## [WORK INSTRUCTION]
All lines with the word "bulk" are to be found and copied from the listing.

## [ENTRIES PROVIDED]
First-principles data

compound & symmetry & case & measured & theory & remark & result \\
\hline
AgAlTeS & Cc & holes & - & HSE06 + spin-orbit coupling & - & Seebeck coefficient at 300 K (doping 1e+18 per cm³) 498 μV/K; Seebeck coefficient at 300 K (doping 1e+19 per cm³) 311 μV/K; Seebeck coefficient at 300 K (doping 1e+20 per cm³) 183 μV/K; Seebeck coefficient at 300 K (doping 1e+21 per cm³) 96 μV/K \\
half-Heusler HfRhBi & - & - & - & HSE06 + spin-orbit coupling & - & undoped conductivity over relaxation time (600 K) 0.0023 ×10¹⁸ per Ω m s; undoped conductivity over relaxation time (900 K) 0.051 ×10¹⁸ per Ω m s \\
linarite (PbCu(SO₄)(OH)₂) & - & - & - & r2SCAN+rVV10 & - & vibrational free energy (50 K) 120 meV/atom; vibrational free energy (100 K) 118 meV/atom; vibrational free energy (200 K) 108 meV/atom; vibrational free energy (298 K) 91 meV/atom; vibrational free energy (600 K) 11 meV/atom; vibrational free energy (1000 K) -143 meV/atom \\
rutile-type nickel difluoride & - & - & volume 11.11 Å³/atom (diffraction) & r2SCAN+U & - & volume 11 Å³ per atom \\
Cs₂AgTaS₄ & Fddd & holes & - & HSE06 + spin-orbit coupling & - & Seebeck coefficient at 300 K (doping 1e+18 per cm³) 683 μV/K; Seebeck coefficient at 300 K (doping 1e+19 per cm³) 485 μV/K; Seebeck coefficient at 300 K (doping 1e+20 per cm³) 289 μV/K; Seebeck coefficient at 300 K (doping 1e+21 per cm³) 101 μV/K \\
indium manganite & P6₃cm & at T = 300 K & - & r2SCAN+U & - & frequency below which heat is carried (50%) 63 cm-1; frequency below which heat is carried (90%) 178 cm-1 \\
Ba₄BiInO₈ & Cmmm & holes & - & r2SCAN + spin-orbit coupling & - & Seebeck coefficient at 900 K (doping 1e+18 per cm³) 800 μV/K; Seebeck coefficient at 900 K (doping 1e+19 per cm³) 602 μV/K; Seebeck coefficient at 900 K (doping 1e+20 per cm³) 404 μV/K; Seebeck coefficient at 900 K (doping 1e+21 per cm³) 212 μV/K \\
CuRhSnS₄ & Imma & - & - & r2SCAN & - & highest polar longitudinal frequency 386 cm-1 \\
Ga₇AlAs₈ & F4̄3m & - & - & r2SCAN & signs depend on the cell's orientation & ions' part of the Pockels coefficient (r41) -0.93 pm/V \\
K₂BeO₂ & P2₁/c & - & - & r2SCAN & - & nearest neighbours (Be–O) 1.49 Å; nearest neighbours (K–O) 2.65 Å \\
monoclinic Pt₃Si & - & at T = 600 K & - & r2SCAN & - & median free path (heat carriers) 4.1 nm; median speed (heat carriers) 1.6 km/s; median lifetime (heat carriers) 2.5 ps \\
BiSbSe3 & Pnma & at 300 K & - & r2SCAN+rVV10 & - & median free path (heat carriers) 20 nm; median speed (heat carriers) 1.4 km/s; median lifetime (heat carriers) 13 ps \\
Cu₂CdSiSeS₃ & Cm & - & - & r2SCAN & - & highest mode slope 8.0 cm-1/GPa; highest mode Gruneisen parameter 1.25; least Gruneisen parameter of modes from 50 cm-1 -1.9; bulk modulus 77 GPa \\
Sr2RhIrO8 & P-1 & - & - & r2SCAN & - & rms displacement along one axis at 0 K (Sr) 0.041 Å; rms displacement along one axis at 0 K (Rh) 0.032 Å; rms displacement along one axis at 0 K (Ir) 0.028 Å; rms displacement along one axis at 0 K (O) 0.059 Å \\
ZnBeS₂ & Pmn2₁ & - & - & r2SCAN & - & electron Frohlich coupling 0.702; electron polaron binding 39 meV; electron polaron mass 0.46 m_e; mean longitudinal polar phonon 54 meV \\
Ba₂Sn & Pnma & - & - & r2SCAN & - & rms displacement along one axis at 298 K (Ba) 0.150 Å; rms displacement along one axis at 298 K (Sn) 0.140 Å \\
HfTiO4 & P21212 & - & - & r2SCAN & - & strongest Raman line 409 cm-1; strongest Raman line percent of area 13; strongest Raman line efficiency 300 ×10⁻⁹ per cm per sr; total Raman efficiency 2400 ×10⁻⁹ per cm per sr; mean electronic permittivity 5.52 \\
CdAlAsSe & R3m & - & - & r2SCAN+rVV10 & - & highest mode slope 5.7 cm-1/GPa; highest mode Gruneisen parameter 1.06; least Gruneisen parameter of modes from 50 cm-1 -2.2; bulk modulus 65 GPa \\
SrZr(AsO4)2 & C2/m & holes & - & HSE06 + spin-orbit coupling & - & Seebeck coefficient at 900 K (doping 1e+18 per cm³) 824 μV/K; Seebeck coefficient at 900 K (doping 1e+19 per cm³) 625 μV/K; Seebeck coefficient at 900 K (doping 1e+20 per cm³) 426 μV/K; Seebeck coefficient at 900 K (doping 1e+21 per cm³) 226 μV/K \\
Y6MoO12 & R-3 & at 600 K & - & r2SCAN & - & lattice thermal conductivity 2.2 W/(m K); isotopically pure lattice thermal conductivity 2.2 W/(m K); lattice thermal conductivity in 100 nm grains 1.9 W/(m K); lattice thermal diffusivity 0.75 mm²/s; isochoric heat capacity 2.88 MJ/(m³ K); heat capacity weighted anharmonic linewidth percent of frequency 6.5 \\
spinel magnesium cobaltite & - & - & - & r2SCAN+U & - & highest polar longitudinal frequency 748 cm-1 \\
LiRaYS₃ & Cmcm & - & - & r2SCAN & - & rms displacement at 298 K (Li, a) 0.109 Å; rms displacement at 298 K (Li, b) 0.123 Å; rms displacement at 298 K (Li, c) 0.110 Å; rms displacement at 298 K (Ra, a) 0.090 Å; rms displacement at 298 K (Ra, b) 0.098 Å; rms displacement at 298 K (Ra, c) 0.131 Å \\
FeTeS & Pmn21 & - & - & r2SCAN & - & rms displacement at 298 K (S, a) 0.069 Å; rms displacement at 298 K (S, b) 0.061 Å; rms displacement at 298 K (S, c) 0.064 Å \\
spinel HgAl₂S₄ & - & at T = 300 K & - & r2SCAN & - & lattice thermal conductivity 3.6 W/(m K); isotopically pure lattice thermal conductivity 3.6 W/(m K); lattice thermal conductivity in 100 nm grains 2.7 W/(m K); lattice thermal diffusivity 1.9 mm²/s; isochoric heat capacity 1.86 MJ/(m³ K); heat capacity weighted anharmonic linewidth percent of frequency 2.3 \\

## [COMPLETED EXERCISE]
Cu₂CdSiSeS₃ & Cm & - & - & r2SCAN & - & highest mode slope 8.0 cm-1/GPa; highest mode Gruneisen parameter 1.25; least Gruneisen parameter of modes from 50 cm-1 -1.9; bulk modulus 77 GPa \\
CdAlAsSe & R3m & - & - & r2SCAN+rVV10 & - & highest mode slope 5.7 cm-1/GPa; highest mode Gruneisen parameter 1.06; least Gruneisen parameter of modes from 50 cm-1 -2.2; bulk modulus 65 GPa \\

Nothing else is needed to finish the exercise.